Spirit

Posted by Bethany Bell on

“Likewise the Spirit helps us in our weakness; for we do not know how to pray as we ought, but the Spirit himself intercedes for us with sighs too deep for words” - Romans 8:26

     Like anything, starting can be the hardest part. You’ve found that quiet 5 minutes, sequestered yourself away, and then you sit. Your mind begins racing with all the to-do lists, honey do lists, and lists long forgotten until that exact moment. How can you commune with God when it seems impossible to even begin?

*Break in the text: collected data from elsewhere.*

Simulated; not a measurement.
{"property": "migration barrier, by several methods", "host": "GaSb", "host_structure": "zinc-blende", "defect": "interstitial Mn", "charge": 2, "unpaired_electrons": 5, "definition": "The highest point of the lowest path that was found on which the guest can travel without end in at least one direction, counted from the defect's lowest form (a form is a relaxed local minimum), at a fixed charge and spin. As for diffusion in equilibrium, the path needn't pass through that form, though a guest that starts there has to get out of it first. The guest may take a host atom's site while that atom stays beside it (within 3.3 Å for the lowest form, unless the path has a lower one, and about 4.7 Å on the way, or 0.3 Å more in the larger cell). It leaves out the energy to form the defect, and any trapping at others. That path is r²SCAN's, for travel in all three dimensions. A rough first look in r²SCAN tried the charges +2, +1 and 0, and set aside 0, for which it had no lowest form that held its carriers. This one was taken as the lowest of the rest over part of the gap. It needn't be the stable one at a given Fermi level.", "in_every_method": "The structures are r²SCAN's, in fixed supercells on the host's r²SCAN lattice, and the other methods' values are at those. A method shares the doubts of those that it builds on. There is no zero-point, thermal or spin–orbit term, and the two functionals have no added dispersion term. The number of unpaired electrons is held. A charged cell has a uniform background, and no correction, which would nearly cancel in a barrier.", "check_against_measurements": "The measured barriers were of guests and vacancies, mostly in silicon, all under 2.1 eV, and none of a halogen. RPA+ and CCSD(T) came no nearer than r²SCAN. The search can miss a lower form or path, which no later method would mend, and a measured barrier can include trapping or be along a harder direction.", "methods": [{"method": "r²SCAN", "program": "dft", "how": "Plane-wave PAW DFT, on the host's r²SCAN lattice, with the supercell fixed and all atoms free. Forms were relaxed from many starts and joined by climbing-image elastic bands, in r²SCAN at 420 eV, in 64 sites with 2×2×2 k-points. The search then went on from its low forms and hops in 128 sites with one mean-value k-point. In all it took 50 relaxations and 10 bands in r²SCAN. r²SCAN's barrier is from single points on the deciding structures, at 520 eV with 2×2×2 k-points. Those runs were made earlier, and aren't among the times below.", "known_error": "It missed 20 measured barriers in covalent semiconductors by 0.11 eV on average (at worst 0.75 too low).", "barrier_eV": 0.41}, {"method": "HSE06", "program": "dft", "how": "r²SCAN's value, plus the change from r²SCAN to HSE06 in self-consistent single points, in 64 sites at 520 eV with 2×2×2 k-points.", "known_error": "It missed 20 measured barriers in covalent semiconductors by 0.14 eV on average (at worst 0.76 too low).", "barrier_eV": 0.51}, {"method": "RPA+ on r²SCAN's orbitals", "program": "dft", "how": "r²SCAN's value, plus the change from r²SCAN to exact exchange with random-phase correlation and a local short-range correction, evaluated once on r²SCAN's orbitals. That is for the whole cell of 64 sites at 500 eV, without the cores' correlation, at the one k-point (½, ½, 0).", "known_error": "It missed 19 measured barriers in covalent semiconductors by 0.11 eV on average (at worst 0.78 too low). Another k-point moved its change by up to 0.24 eV in a test with a small gap, and by 0.03 or less in four others.", "barrier_eV": 0.45, "each_run_with_its_scf": ["100.0 minutes on 60 vCPUs, with 39 GiB", "55.2 minutes on 60 vCPUs, with 39 GiB"]}, {"method": "RPA+ on HSE06's orbitals", "program": "dft", "how": "HSE06's value, plus the change from HSE06 to exact exchange with random-phase correlation and a local short-range correction, evaluated once on HSE06's orbitals. That is for the whole cell of 64 sites at 500 eV, without the cores' correlation, at the one k-point (½, ½, 0).", "known_error": "It missed 20 measured barriers in covalent semiconductors by 0.11 eV on average (at worst 0.77 too low). Other k-points moved its change by up to 0.05 eV in five hops in Si and Ge.", "barrier_eV": 0.48, "each_run_with_its_scf": ["94.0 minutes on 60 vCPUs, with 57 GiB", "49.8 minutes on 60 vCPUs, with 56 GiB"]}, {"method": "CCSD(T) embedded in RPA+", "program": "dft", "how": "The value in RPA+ on HSE06's orbitals, plus the change when coupled cluster with singles, doubles and perturbative triples replaces it for a region around the defect, in the same cell and at the same k-point. It keeps about 8 to 11 virtual natural orbitals for each occupied one, with an MP2 correction for more. The rest of the crystal stays in RPA+.", "known_error": "It missed 20 measured barriers in covalent semiconductors by 0.11 eV on average (at worst 0.73 too low). A larger region or more virtual orbitals moved it by up to 0.03 eV in five simple closed-shell hops.", "why_null": "It wasn't run, since a region of whole shells, with all the nearest neighbours of the atoms that change, would have over about 33 occupied orbitals, the limit that was set for these machines' memory.", "barrier_eV": null}], "structures": {"about": "r²SCAN's places in the smaller cell, in Å, of the atoms near the change, at the minimum and then at the saddle, where like atoms are paired by nearness. The saddle needn't lie beside the minimum, so the arrows needn't show a single hop, and an atom's periodic image may be nearer to the guest than the place that is shown.", "unit_cell_ang": [[6.132, 0.0, 0.0], [0.0, 6.132, 0.0], [0.0, 0.0, 6.132]], "supercell_ang": [[0.0, 0.0, 12.265], [12.265, 0.0, 0.0], [0.0, 12.265, 0.0]], "atoms": ["Mn 0.00 0.00 0.00 → -0.86 0.86 -0.86", "Sb 0.00 3.08 0.01 → 0.05 3.20 0.05", "Sb -3.08 -0.01 0.00 → -3.21 -0.05 0.05", "Sb 0.01 -0.01 -3.08 → 0.05 -0.05 -3.20", "Ga -1.59 1.59 1.60 → -1.57 1.56 1.64", "Ga -1.59 -1.61 -1.59 → -1.57 -1.65 -1.57", "Ga 1.60 1.59 -1.59 → 1.64 1.57 -1.57", "Ga 1.60 -1.60 1.59 → 1.54 -1.54 1.54", "Sb 0.00 -0.01 3.09 → 0.01 -0.01 3.07", "Sb 3.09 -0.01 0.00 → 3.07 -0.01 0.01", "Sb 0.01 -3.10 0.00 → 0.01 -3.08 0.01"]}, "run_times": ["r²SCAN single point, in the DFT code, 2 runs (65 atoms): 75 to 81 s each on 16 vCPUs (AMD EPYC).", "HSE06 single point, in the DFT code, 2 runs (65 atoms): 558 to 568 s each on 16 vCPUs (AMD EPYC).", "RPA+ single point on r²SCAN's orbitals, in the DFT code, 2 runs (65 atoms): 3,313 to 6,003 s each on 60 vCPUs (Intel Xeon).", "RPA+ single point on HSE06's orbitals, in the DFT code, 2 runs (65 atoms): 2,991 to 5,643 s each on 60 vCPUs (AMD EPYC, Intel Xeon)."]}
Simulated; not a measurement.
{"formula": "C8H12CuN4O6V2", "space_group": "P2_1/c", "property": "refractive index and optical absorption", "method": {"name": "r²SCAN+rVV10 by independent particles, moved to HSE06's gap, without excitons, local fields, phonons or spin–orbit coupling", "program": "dft", "known_error": "We have no test on magnets, and in our tests on 54 other crystals with direct gaps over 1.2 eV, it missed the refractive index measured below the gap by 3% on average."}, "notes": ["In a magnet one shift for all transitions is crude, and those within an ion's own shell, which colour many such crystals, are missing. Local fields would lower the index and the absorption most for light polarised perpendicular to its layers. In our tests on four layered semiconductors, that index less the one within the layers was 0.2 to 0.6 too high, so a large birefringence may be half the real one, and a small one many times too small or of the wrong sign.", "The onsets share the error of HSE06's gap. In our tests on nine magnetic oxides of copper, HSE06's gap was always wider than the measured one, by 1.4 eV on average.", "Coordinates of k are in the reciprocal axes of the conventional cell.", "The remaining notes are on the crystal's structure and ground state.", "r²SCAN binds monovalent Cu in oxides too weakly against divalent Cu and the metal, by about 0.1 eV for each Cu atom in our test against measurement. So it makes Cu₂O unstable against CuO and Cu, though the real one is stable.", "Without a U, the gap in r²SCAN+rVV10 of a compound with moments on an open d shell can be several times too narrow.", "r²SCAN+rVV10 can choose the wrong magnetic order, or give one to a crystal that really has none."], "caution": "Some of these results are doubtful; see the notes after them.", "structure": {"cell": {"a": 9.367, "b": 5.271, "c": 15.109, "beta": 120.1}, "sites": [["Cu", "2a", 0, 0, 0], ["V", "4e", 0.3782, 0.0462, 0.2251], ["C", "4e", 0.0401, 0.6437, 0.8544], ["C", "4e", 0.0471, 0.5554, 0.1384], ["C", "4e", 0.2063, 0.0979, 0.4838], ["C", "4e", 0.3393, 0.7271, 0.4524], ["O", "4e", 0.2236, 0.5223, 0.6073], ["O", "4e", 0.311, 0.1722, 0.2944], ["O", "4e", 0.4864, 0.7384, 0.7884], ["N", "4e", 0.0579, 0.2057, 0.4428], ["N", "4e", 0.1999, 0.6128, 0.9324], ["H", "4e", -0.0025, 0.2005, 0.1988], ["H", "4e", 0.1768, 0.595, 0.1848], ["H", "4e", 0.2981, 0.5307, 0.4366], ["H", "4e", 0.3173, 0.1644, 0.5499], ["H", "4e", 0.3869, 0.7176, 0.9026], ["H", "4e", 0.4349, 0.7466, 0.5324]], "relaxed_in": "r²SCAN+rVV10", "starting_structure": "a measured one from the Crystallography Open Database"}, "values": {"refractive_index_at_long_wavelengths": 1.84, "electronic_permittivity": 3.4, "refractive_index_at_589_nm": 1.89, "refractive_index_at_589_nm_by_polarisation": {"at 24° from c": 1.82, "along b": 1.86, "at 54° from a": 1.99}, "birefringence_at_long_wavelengths": 0.142, "birefringence_at_589_nm": 0.163, "abbe_number": 24, "onset_of_direct_absorption_at_1_per_μm_eV": 3.93, "onset_above_band_gap_eV": 0.84, "onset_of_direct_absorption_at_10_per_μm_eV": 4.43, "direct_absorption_at_589_nm_per_μm": 0, "efficiency_of_an_ideal_solar_cell_0.5_μm_thick_by_direct_absorption_percent": 1.0}, "ground_state": {"method": "r²SCAN+rVV10", "program": "dft", "energy_above_hull_meV_per_atom": 177, "magnetic_order": "ferromagnetic", "kind_of_order_is_decided_in_this_method": false}, "notes_on_the_results": {"notes": ["Every transition is moved up by 1.23 eV, which makes the least direct gap 3.11 eV, as in HSE06. That is also its band gap, to within 0.02 eV.", "The transition across r²SCAN+rVV10's least direct gap, at the zone-boundary point k = (0.5, 0, 0), is forbidden or nearly so: its Kane energy 2|p|²/m is under 0.01 eV. The first transition at that point whose mean Kane energy is 1 eV or more lies 2.00 eV higher.", "Direct absorption that is under 1 per μm, but can still matter in a thick piece, begins at the least direct gap of 3.11 eV.", "Some polarisation reaches 1 per μm at 3.29 eV, but from 3.35 to 3.90 eV none does, and only at 4.32 eV do they all. The first polarisation lies at 18° from a and the last at 20° from a, 38° apart. In between, the strongest absorption falls back to 0.45 per μm, at 3.84 eV.", "Up to 10 eV, the mean ε₂, smoothed by 0.1 eV, has peaks of 4.2 at 6.3 eV, 4.8 at 7.1 eV and 2.6 at 9.6 eV.", "Sunlight (AM1.5G) offers 1.4 mA/cm² above the band gap of 3.10 eV, of which a film 500 nm thick on a mirror, with no reflection at its front, absorbs 0.4. With only the radiative loss of a perfect absorber with that gap, a film's efficiency would be 1.0%.", "A weaker band lies below the main absorption, and the onset at 1 per μm may be either's.", "The remaining notes are on the crystal's structure and ground state.", "The magnetic order is undecided, since the lowest states are too close to rank with confidence.", "The gap depends on the order: in r²SCAN+rVV10 and on the same k-points, another state, with opposed spins and no net moment, has a gap that is 0.06 eV wider."]}, "run_times": {"this_property": ["HSE06 single point with band energies (66 atoms, 12 k-points, bands at 6 k-points, spin-polarised): 63 s on 32 vCPUs (AMD EPYC).", "r²SCAN+rVV10 single point with independent-particle optics (66 atoms, 72 k-points, 324 bands, k·p interpolation between the k-points, spin-polarised): 3.0 min on 16 vCPUs (AMD EPYC).", "r²SCAN+rVV10 single point with independent-particle optics (66 atoms, 72 k-points, 1 k-point for the optics, 105 empty bands, spin-polarised): 2.2 min on 16 vCPUs (AMD EPYC).", "Together these used 2.0 vCPU-hours."]}}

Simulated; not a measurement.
{"material": "amorphous Sb₄₆As₂₁Se₃₃", "nominal_atomic_percent": {"As": 21.0, "Sb": 46.0, "Se": 33.0}, "how_its_cells_were_made": "A learned potential (a NEP) cooled 6 melts of about 100 atoms (starting temperature 1200 K) at 0.7 to 2.1 K/ps, under 0.3 GPa, and another, PET-MAD, annealed them. VASP, in r²SCAN+rVV10 without spin, then relaxed each glass's atoms and volume at 0 K. The melts were cooled under a load, which was chosen to bring six trial glasses near their measured densities. So fast a quench leaves more disorder than a real glass has, and the composition may really crystallise or unmix.", "cells": 6, "density": {"method": "The volume that VASP's r²SCAN+rVV10 gave after the learned potential's quench.", "known_error": "It was about 4% under the measured density in 32 chalcogenide glasses and films.", "g_per_cm3": 5.52}, "thermal_conductivity": {"method": "Calculated by the harmonic theory of Allen and Feldman, in r²SCAN+rVV10 without spin, by our plane-wave PAW DFT code. That relaxed each cell's atoms again at its volume, to 0.003 eV/Å, and found its force constants by perturbation theory, at 300 eV and Γ. They were interpolated to 4×4×4 wavevectors, with the long-ranged forces of the Born charges. Those forces are left out in cells 2, 3, 5 and 6, where the filled and empty levels at that k-point, which may be a defect's, lie within 0.5 eV, and the levels there are smeared by 0.05 eV. A mode's diffusivity sums its couplings to the others by the heat flux, and we gave that sum's delta function a Gaussian's standard deviation of 0.33 to 0.36 meV, which is four spacings of the lower half of the modes. The modes have Bose–Einstein statistics, and the structure is frozen at every temperature. Anharmonicity, the long free paths of sound waves, any electrons' heat and a film's interfaces are left out.", "known_error": "It usually reads low, and it failed its check on changes. For about 35 chalcogenide glasses and films at room temperature, it gave a median of about 0.75 of the measured value, and 0.6 to 1.15 for eight in ten. Most bulk selenides read about 0.7, as did Ge₂Sb₂Te₅, the best-measured film, while one laboratory's films and two Te-rich glasses mostly read high. It followed the changes among bulk Ge–Ga–Se glasses, but among like tellurides it did worse than assuming none. Other temperatures are unchecked, and many such glasses soften or crystallise below 600 K.", "numerical_tests": "In tests on about ten chalcogenide cells, another k-point moved the value at 300 K by up to 4%, and the recommended 500 eV by about 1% at most. Leaving out the Born charges' forces lowered it by 2 to 6%. VASP's force constants, with our own sum, gave 7% more in one cell. Twice the atoms moved GeSe₂'s by −1 ± 3%.", "cautions": ["Some of these results are doubtful; see the notes after them."], "at_300_k_w_per_m_k": 0.169, "its_standard_error_over_the_cells": 0.004, "by_cell_at_300_k_w_per_m_k": {"1": 0.18, "2": 0.156, "3": 0.176, "4": 0.172, "5": 0.158, "6": 0.171}, "thermal_diffusivity_at_300_k_mm2_per_s": 0.124, "by_temperature_w_per_m_k": {"100 K": 0.155, "150 K": 0.163, "200 K": 0.166, "250 K": 0.168, "300 K": 0.169, "400 K": 0.17, "500 K": 0.17, "600 K": 0.17}, "notes_on_the_results": {"cautions": ["In cell 4, some interpolated modes away from Γ are imaginary, and are left out."]}}, "minimum_thermal_conductivity": {"method": "Cahill and Pohl's formula, for comparison, with the speeds of sound from Voigt's averages of VASP's r²SCAN+rVV10 elastic constants. For those a learned potential proposed how the ions follow a strain.", "known_error": "It reads high. For about 35 chalcogenides, the value at 300 K was a median 1.3 times the measured one, and 1.1 to 2.1 for eight in ten. Such cells' Young's moduli average about 14% under the measured ones, so the speeds are probably a little low.", "longitudinal_and_transverse_speeds_km_per_s": [2.49, 1.36], "at_300_k_w_per_m_k": 0.3, "at_high_temperature_w_per_m_k": 0.3}, "thermodynamics": {"method": "Our harmonic sums over the same r²SCAN+rVV10 modes of our DFT code, at constant volume.", "known_error": "They weren't checked against measurements. They leave out anharmonicity, expansion, the glass transition and the configurational entropy.", "heat_capacity_j_per_g_k": {"100 K": 0.196, "150 K": 0.224, "200 K": 0.237, "250 K": 0.243, "300 K": 0.246, "400 K": 0.25, "500 K": 0.252, "600 K": 0.253}, "vibrational_entropy_at_300_k_j_per_k_and_mole_of_atoms": 44.5, "zero_point_energy_mev_per_atom": 22.0}, "vibrations": {"method": "Our sums over the same harmonic r²SCAN+rVV10 modes and Allen–Feldman diffusivities of our DFT code, with the cells pooled. A participation ratio is 1 where all atoms share a mode's energy equally.", "known_error": "They weren't checked against measurements. In four cells of various glasses, VASP's wavenumbers agreed within about 5 cm⁻¹ (root mean square). So small a cell describes the lowest band poorly, and overstates a localised mode's participation ratio.", "columns": ["per cent of the modes", "their mean diffusivity in mm²/s", "per cent of the conductivity at 300 K", "their mean participation ratio at Γ", "per cent of the infrared intensity at Γ, by the Born charges of cells 1 and 4"], "by_wavenumber_per_cm": {"0 to 20": [2.3, 0.519, 10.1, 0.36, 0.7], "20 to 40": [9.1, 0.31, 23.6, 0.48, 2.6], "40 to 60": [12.8, 0.221, 23.4, 0.5, 4.4], "60 to 80": [12.9, 0.16, 17.0, 0.45, 7.3], "80 to 100": [10.8, 0.121, 10.8, 0.4, 10.3], "100 to 120": [6.9, 0.072, 4.0, 0.26, 9.6], "120 to 140": [4.5, 0.037, 1.3, 0.14, 7.0], "140 to 160": [7.5, 0.035, 2.1, 0.15, 14.2], "160 to 180": [8.6, 0.04, 2.7, 0.2, 20.2], "180 to 200": [11.3, 0.038, 3.4, 0.2, 13.9], "200 to 220": [8.3, 0.023, 1.5, 0.15, 6.6], "220 to 240": [3.5, 0.006, 0.1, 0.05, 2.2], "240 to 260": [1.5, 0.001, 0.0, 0.03, 0.7], "260 to 280": [0.1, 0.0, 0.0, 0.02, 0.3]}}, "notes_on_the_results": {"remarks": ["1 of the 6 melts showed Bragg peaks at first, and ended amorphous only when cooled again, faster."]}, "run_times": ["r²SCAN+rVV10 relaxation, perturbation theory with a field and Allen–Feldman sums in our DFT code, 2 runs (98 to 102 atoms): 947 to 1,317 s each on 16 vCPUs (AMD EPYC).", "r²SCAN+rVV10 relaxation, perturbation theory and Allen–Feldman sums in our DFT code, 4 runs (98 to 102 atoms): 838 to 1,203 s each on 16 vCPUs (AMD EPYC)."]}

     St. Paul in all of His wisdom tells us exactly what to do in Romans 8:26- “Likewise the Spirit helps us in our weakness; for we do not know how to pray as we ought, but the Spirit himself intercedes for us with sighs too deep for words.” So what is St. Paul telling us? He’s letting us know that we cannot pray on our own, that our first step should always be calling down the Holy Spirit to aid us in our prayers. 

     There are many ways to do this, it can be as simple as “Come Holy Spirit, Fire of Mercy” and include any intention you are thinking or the traditional “Come, Holy Spirit, fill the hearts of Thy faithful and enkindle in them the fire of Thy love. Send forth Thy Spirit and they shall be created. And Thou shalt renew the face of the earth.” Another one of my favorites to use is  “O God, incline unto my aid; O Lord, make haste to help me” which is from Psalm 70:1 and used by St. John Cassian and his monks unceasingly. This is also the prayer you will find in the Liturgy of the Hours. Whichever prayer you use whether one here or one you feel moved to say,  it is best to start any prayer this way.

    Okay, so step one was to invoke the Holy Spirit to come to our aid. Now that we’ve asked Him to join us we need to get recollected or calm our mind so we can be attentive and aware of God's presence. Who better to help us get recolleted than the spouse of the Holy Spirit, Mary. Reciting the Rosary is a wonderful way to turn our hearts and minds to Christ. During Advent, meditating on the Joyful mysteries can help you build that joyful anticipation to the birth of Jesus. Another great prayer for recollection can be pulled from Holy Scripture, Luke 17:13; 18:14, 38 and is commonly referred to as the Jesus prayer. It goes “Lord Jesus Christ, Son of God, have mercy on me, a sinner.” This simple prayer calls to mind again that we are nothing without the aid of Christ and the repetition of this prayer is similar to the Rosary as it allows us to empty ourselves so we can be filled with the Holy Spirit. 

  

For the first week of advent I challenge everyone to find 5 minutes daily to commune with God. Begin your prayer invoking the Holy Spirit asking for aid to pray and try praying a decade of the Rosary or praying the Jesus prayer 10 times to calm your senses so you can feel His presence. If you need another decade or more repetitions of the Jesus prayer then do it. You’ll know when you are calm and open to receive God’s word.  Doing this will do a couple things for you. First, you are emptying yourself (Kenosis) by acknowledging that you are dependent on the Trinity in every way including your prayer life. Second, you stop doing and allow it to be done. What I mean is you stop thinking YOU are the one preparing your heart for Advent and start realizing that the HOLY SPIRIT is the one preparing you for Advent. I pray that this week brings you peace and joy during your quiet moments with Christ. Remember to be like Mary, the Magi and St. Simeon and open your heart to the joyful anticipation of the infant Christ.